Distributed Data Processing and Streaming in Flink
Nowadays, data is produced and collected everywhere in our daily life leading to a massive amount of information generated every second. Apache Flink is an open source system for expressive, declarative, fast, and efficient data analysis on both batch and streaming data. Flink combines the scalability and programming flexibility of distributed MapReduce-like platforms with the efficiency, out-of-core execution, and query optimization capabilities found in parallel databases. At its core, Flink builds on a distributed dataflow runtime that unifies batch and incremental computations over a true-streaming, pipelined execution engine. Its programming model allows for stateful, fault tolerant computations, flexible user-defined windowing semantics for streaming and unique support for iterations. Flink is converging into a use-case complete system for parallel data processing with a wide range of top level libraries including machine learning and graph processing. Apache Flink originates from the Stratosphere project led by TU Berlin and incorporates the results of various scientific papers published in VLDBJ, SIGMOD, (P)VLDB, ICDE, HPDC, etc.

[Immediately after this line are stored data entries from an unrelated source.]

DFT results

We ran MN12-SX on Hf4Ni4TlInSb2 [I-4] and found that its calculated bandgap energy is 0.54 eV.
We ran PBEsol on lithium silver gold bromide (Li₈AgAuBr₆) [Immm] and found that its calculated bandgap energy is 0.85 eV.
When C₁₀H₆N₄O₄ [Fmmm] is calculated with HSE06+D3(BJ), the calculated bandgap energy is 2.99 eV.
We ran r2SCAN on triuranium octaoxide [P3̄1m] (remark: doubtful) and found that its calculated bandgap energy is 0.00 eV. As measured, U3O8 (Amm2) has a band gap of 1.89 eV (film, UV-vis spectroscopy).
We ran sX-LDA on H₆SeSBr₂ [R3m] (under biaxial strain of -1% in the (0001) plane) and found that its calculated bandgap energy is 4.90 eV.
When MoWS3Se [R3m] is calculated with GFN1-xTB (tight binding) (remark: doubtful: it relaxed to a cell whose proportions differ from the given one's by over 8%), the calculated bandgap energy is 1.27 eV.
We ran DD-r²SCANH on NbOBr2 [C2/m] and found that its calculated bandgap energy is 1.99 eV.
We ran LDA on lead tin mercury selenide (Pb₃SnHgSe₅) [R3m] and found that its calculated bandgap energy is 0.16 eV.
We ran PBEsol on Hf3Nb3Ge2Si [P-62m] (on the lattice of Ti3Nb3Ge2Si) and found that its calculated bandgap energy is 0.00 eV.
When L12 SnPd₃ [Pm3̄m] (under biaxial strain of -1% in the (001) plane) is calculated with r2SCAN, the calculated bandgap energy is 0.00 eV.
When gadolinium disulfide [P2₁/c] is calculated with r2SCAN, the calculated bandgap energy is 0.22 eV.
We ran HSE06 on Hf₅TaAg₂ intermetallic [P4̄m2] (under uniaxial strain of +2.4% in the [001] direction, other dimensions fixed) and found that its calculated bandgap energy is 0.00 eV.
When lanthanum zirconium selenide (La₂Zr₂Se₇) [Fd3̄m] is calculated with M05, the calculated bandgap energy is 2.56 eV.
We ran mTASK on AlIn₅Sb₃As₃ [P3m1] (lattice parameters set to Ga₅AlSb₃As₃ values) and found that its calculated bandgap energy is 0.80 eV.
When Ca₂Sr₂Sb₂S [I4/mmm] is calculated with RS-DDH, the calculated bandgap energy is 1.34 eV.
We ran HSE06+D3(BJ) on niobium tin platinum selenide (NbSn₂PtSe₈) [P2/m] and found that its calculated bandgap energy is 0.00 eV.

Tilmann Rabl is a research director at the Database Systems and Information Management (DIMA) group and technical coordinator of the Berlin Big Data Center (BBDC). He is also a senior researcher at the German Research Center for Artificial Intelligence (DFKI). Tilmann received his PhD at the University of Passau and spent 4 years at the University of Toronto as a postdoc at the Middleware Systems Research Group (MSRG).
In his PhD thesis, Tilmann invented the Parallel Data Generation Framework (PDGF), for which he received the Transaction Performance Processing Council’s (TPC) Technical Contribution Award. In Toronto, he received a MITACS Award in 2013 and 2014 and an IBM CAS postdoctoral fellowship in 2013 and 2014. He is a professional affiliate of the TPC and co-founder and chair of the SPEC Research Working Group on Big Data. Tilmann is member of the steering committee of the Workshop on Big Data Benchmarking (WBDB) series and member of the board of directors of the BigData Top100 List. Tilmann is also cofounder of the startup bankmark, for which he acquired an EXIST award.